Two places where more light needs to shine:
1. The ITU "next generation network" standards process. ITU hosts a resource page here. It looks as if telcos from around the world want to take the billing/tracing standards used by mobile carriers and graft them onto the internet. This would allow them to know exactly what everyone is doing on their networks, and to charge for it.
Standards aren't neutral. The original internet standards had a definite bias towards openness, non-discrimination, and simplicity. The ITU project is aimed at making the internet into (essentially) a circuit-switched operation, in which central control is far easier. This is appealing to many powerful entities around the world, including law enforcement authorities. There are constant NGN-oriented meetings, and steady progress is being made. Unless we pay attention -- actively -- the original internet standards won't always be with us.

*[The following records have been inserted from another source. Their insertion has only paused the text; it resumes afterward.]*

Estimates, from a fitted model

# ML-estimated bulk modulus [GPa]; ML-estimated formation enthalpy [eV/atom]; ML-estimated Debye temperature [K]; ML-estimated highest phonon frequency [cm⁻¹]; ML-estimated total thermal conductivity [W/(m K)]
Fe2SnSe5: 34.4, -0.41, 200, 263, 2.98
Rb2CdBr4: 13.7, -1.67, 130, 174, 0.68
Sn3I4Br4: 13.6, -0.63, 110, 185, 0.51
GaSb0.96In0.04: 55, -0.20, 260, 228, 13.5
NiH2SeO5: 54, -1.04, 400, 2303, 3.06
AgGaS1.8Ir0.2: 71, -0.62, 250, 397, 0.63
HgS0.44Se0.56: 55, -0.23, 150, 264, 0.82
Fe3Ta: 197, -0.10, 380, 279, 21.3
TiOs2: 303, -0.28, 360, 310, 13.9
YMn2.85Al0.15Pb2O6.85 [#47]: 108, -2.17, 350, 616, 2.04
HRu: 261, 0.05, 520, 821, 56
Al3Cu4Ge4: 98, -0.09, 330, 305, 48.3
Y2Sc2P6O15: 65, -2.87, 420, 1085, 3.92
Er2Ge4N6C: 120, -0.67, 440, 1087, 4.78
TiCr2S8: 30.7, -0.83, 320, 503, 2.26
Fe2HfO4: 147, -2.42, 390, 713, 3.25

What can you do? You can ask the techies you know to translate for you, and to help persuade internet advocacy organizations that are friendly to the original standards to get actively involved in the ITU process.
2. TV Without Frontiers. Just as the ITU wants to take mobile rules and stick them on the internet, the European Commission wants to take rules about broadcast TV (protection of minors, for example) and apply them to internet content. This is a hopelessly pernicious idea.
What can you do? If you work for a large company that has something to do with internet content, you can take a moment to flip through a few comments, understand why this is a bad move (I'll do this in summary tomorrow -- about to get on a train here), and publicize the substantial retrograde inversion that this step represents.